Ed Miliband has revealed he has never been accused of being "macho" as he distanced himself from dark arts claims about the Labour Party.
The opposition leader was challenged by Andrew Marr after the memoirs of disgraced Gordon Brown spin doctor Damian McBride made more allegations about smearing colleagues in the press.
Shadow chancellor Ed Balls told The Times: “The period up to 1997 and after, yes, it was macho. I look back on that as a time we were young and inexperienced."
Asked about the comments on the Andrew Marr show on Sunday morning, Miliband said: "I am not sure I have ever been accused of being macho. That is a first."
The Labour leader said he had urged Brown to sack McBride amid suspicions about his behaviour, which he said were "not my kind of politics".
And he insisted that he led a "unified" party and had laid down the law from the moment he became leader that such tactics would not be tolerated.

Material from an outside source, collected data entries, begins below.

Machine-learning estimates, not calculations

Pm-3m LaZn(100) on Pm-3m NbRh3(100) by ML-predicted r2SCAN+rVV10 → work of separation (WoS) 4.38 J/m2
MgH2(110) [P42/mnm] deposited on TiO2(110) [P42/mnm] by ML-predicted r2SCAN+rVV10 → work of separation (WoS) 1.61 J/m2
P-6m2 GaSe(0001) on Pmn21 Cu2CdSiS4(010) by ML-predicted r2SCAN+rVV10 → work of separation (WoS) 0.28 J/m2
Bi(01-15) [R-3m] deposited on MoP2(010) [Cmc21] by ML-predicted r2SCAN+rVV10 → work of separation (WoS) 0.85 J/m2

Rough figures, taken from calculations and perturbed at random.

The value we adopt for the approximate HSE06 + spin-orbit coupling CBO (GaAs0.5625Sb0.4375 relative to GaAs0.1875Sb0.8125) of GaAs0.1875Sb0.8125/GaAs0.5625Sb0.4375 on InP(001) is -0.22 eV.
The predicted CBO (In0.125Al0.875As0.6875P0.3125 relative to Al0.5Ga0.5As) for the AlxGa1−xAs (x = 0.5)/In0.125Al0.875As0.6875P0.3125 interface (substrate: GaAs(001)), using approximate HSE06 + spin-orbit coupling, is -0.34 eV.
For the InxAl1−xAs (x = 0.5625)/InP interface (substrate: InP(110)), approximate HSE06 + spin-orbit coupling gives the CBO (InP relative to In0.5625Al0.4375As) as -0.21 eV.
For the AlAs/Al0.3125Ga0.6875As0.5625P0.4375 interface (substrate: GaAs(110)), the approximate HSE06 + spin-orbit coupling CBO (Al0.3125Ga0.6875As0.5625P0.4375 relative to AlAs) is about 0.4 eV.
Question: For β-AlIn0.25Ga0.75O3/β-Al0.5Ga1.5O3 on β-Ga2O3(−201), what is the CBO (β-Al0.5Ga1.5O3 relative to β-AlIn0.25Ga0.75O3) in approximate dielectric-dependent hybrid + spin-orbit coupling? Answer: -0.1 eV.
For the La0.5Bi0.5Al0.75Sc0.25O3/NaTaxNb1−xO3 (x = 0.75) interface (substrate: NaTa0.75Nb0.25O3(001)) (remark: this method failed a lab check: barrier for electrons), the approximate dielectric-dependent hybrid + spin-orbit coupling CBO (NaTa0.75Nb0.25O3 relative to La0.5Bi0.5Al0.75Sc0.25O3) is -0.8 eV.
The CBO (Sr0.5Pb0.5TiO3 relative to SrHf0.5Ti0.5O3) that approximate dielectric-dependent hybrid + spin-orbit coupling assigns to SrHf0.5Ti0.5O3/Sr0.5Pb0.5TiO3 on SrHf0.5Ti0.5O3(001) (remark: this method failed a lab check: barrier for electrons) is about -0.8 eV.
Going by approximate dielectric-dependent hybrid + spin-orbit coupling, the CBO (Ba0.5Pb0.5Zr0.5Ge0.5O3 relative to BaTi0.5Ge0.5O3) for the BaTixGe1−xO3 (x = 0.5)/Ba0.5Pb0.5Zr0.5Ge0.5O3 interface (substrate: SrTiO3(001)) (remark: this method failed a lab check: barrier for electrons) should be 0.28 eV.
We report the approximate HSE06 + spin-orbit coupling CBO (In0.625Al0.375P relative to In0.6875Al0.3125As) for the InxAl1−xAs (x = 0.6875)/InxAl1−xP (x = 0.625) interface (substrate: InP(001)) as 0.5 eV.
The approximate HSE06 + spin-orbit coupling CBO (AlAs0.3125Sb0.6875 relative to In0.8125Ga0.1875As) for the InxGa1−xAs (x = 0.8125)/AlAs1−xSbx (x = 0.6875) interface (substrate: InAs(001)) is 1.1 eV.
The approximate HSE06 + spin-orbit coupling data give the CBO (Ge relative to GaP0.6875Sb0.3125) for the GaP1−xSbx (x = 0.3125)/Ge interface (substrate: Ge(110)) (remark: this method failed a lab check: barrier for electrons) as -0.43 eV.
The approximate dielectric-dependent hybrid + spin-orbit coupling data give the CBO (β-Al0.5In0.25Ga1.25O3 relative to β-Al0.75Ga1.25O3) for the β-(AlxGa1−x)2O3 (x = 0.375)/β-Al0.5In0.25Ga1.25O3 interface (substrate: β-Ga2O3(010)) as about -0.55 eV.
As for the InxGa1−xP (x = 0.1875)/Al0.125Ga0.875As0.4375P0.5625 interface (substrate: In0.1875Ga0.8125P(001)), the CBO (Al0.125Ga0.875As0.4375P0.5625 relative to In0.1875Ga0.8125P) with approximate HSE06 + spin-orbit coupling comes out at 0.01 eV.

McBride's account of vicious Labour in-fighting, briefing against rival ministers as members of the Blair and Brown camp tried to knife each other, has cast a shadow over the party's conference.
Ex-cabinet minister Dame Tessa Jowell said Brown must publicly state that he did not know about the activities of Mr McBride or have his own reputation tarnished.

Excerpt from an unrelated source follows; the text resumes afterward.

Estimated by a model fitted to DFT

zinc-blende cadmium(II) telluride, diffusion of interstitial titanium, q=+4 | estimated DFT (r2SCAN) | migration barrier 1.34 eV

During his Marr Show appearance, Miliband was also asked whether he could "look into your heart during that period and say to yourself that you were completely clean".
"I think that people who know me would say that I am someone who has never engaged in the factionalism and was never engaged in the briefing," he said.

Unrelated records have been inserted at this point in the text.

Estimates for ideal, clean interfaces

Ta(110) (Im$\bar{3}$m) deposited on CrN(100) (Fm$\bar{3}$m) by ML-estimated r2SCAN+rVV10 (remark: this method failed a lab check: work of separation) -> work of separation per unit area 2.6 J m-2
P-3m1 Ag2BaS2(0001) on P41212 TeO2(101) by ML-estimated r2SCAN+rVV10 -> work of separation per unit area 0.5 J m-2
Ta$_3$Al$_2$C(110) (P4$_1$32) deposited on BaMgF$_4$(010) (Cmc2$_1$) by ML-estimated r2SCAN+rVV10 (remark: this method failed a lab check: work of separation) -> work of separation per unit area 0.8 J m-2
Pm-3n Nb3Au(110) on I41/amd WB(001) by ML-estimated r2SCAN+rVV10 -> work of separation per unit area 4.8 J m-2
Pb(100) (Fm$\bar{3}$m) deposited on Ni$_3$Ge(111) (Pm$\bar{3}$m) by ML-estimated r2SCAN+rVV10 -> work of separation per unit area 1.9 J m-2
P63/mmc ZrNi3(0001) on Im-3m Ta(110) by ML-estimated r2SCAN+rVV10 -> work of separation per unit area 4.6 J m-2
Ba$_3$SnO(100) (Pm$\bar{3}$m) deposited on CoGe(001) (C2/m) by ML-estimated r2SCAN+rVV10 -> work of separation per unit area 2.1 J m-2
P42/mnm MnF2(100) on Fm-3m CaS(100) by ML-estimated r2SCAN+rVV10 -> work of separation per unit area 0.6 J m-2
MoSi$_2$(110) (I4/mmm) deposited on Ag$_3$AsS$_4$(010) (Pmn2$_1$) by ML-estimated r2SCAN+rVV10 (remark: this method failed a lab check: work of separation) -> work of separation per unit area 1.5 J m-2
Pd(001)/LaInO$_3$(100) interface by ML-estimated r2SCAN+rVV10 (remark: this method failed a lab check: a work of adhesion's change between two substrates) -> interface separation energy 1.7 J m-2
Ti$_2$AlC(0001) (P6$_3$/mmc) deposited on Cr$_5$B$_3$(101) (I4/mcm) by ML-estimated r2SCAN+rVV10 -> work of separation per unit area 5.2 J m-2
Mn$_2$Au(001) (I4/mmm) deposited on PrOCl(001) (P4/nmm) by ML-estimated r2SCAN+rVV10 (remark: this method failed a lab check: work of separation) -> work of separation per unit area 0.5 J m-2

"That wasn't my style of politics. It has never been my style of politics and I find it reprehensible and not something I would engage in.
"I am someone who is deeply committed to the Labour Party and deeply committed to Britain and that is the way I have always approached my politics."
Questioned on whether he had turned a blind eye to the behaviour, he said: "Absolutely not.
"We can't have that. It diminishes politics in the eyes of the,public and it diminishes our democracy in the eyes of the public.
"I've got no tolerance for it."
Miliband said: "The way I've run this party is on the basis of a unified party not a disunited party and a party that doesn't engage in all those practices of the past.
"I was concerned about the activities of Damian McBride and indeed I complained to Gordon Brown.
"I was worried that there were indications that he was briefing against colleagues and I didn't think that was the way politics should be practised.
"You know how it is in politics. People tell you these things are going on and you have enough suspicion that they are so that was something I made clear to Gordon.
"This is about the way I run our party, learning the lessons of the past."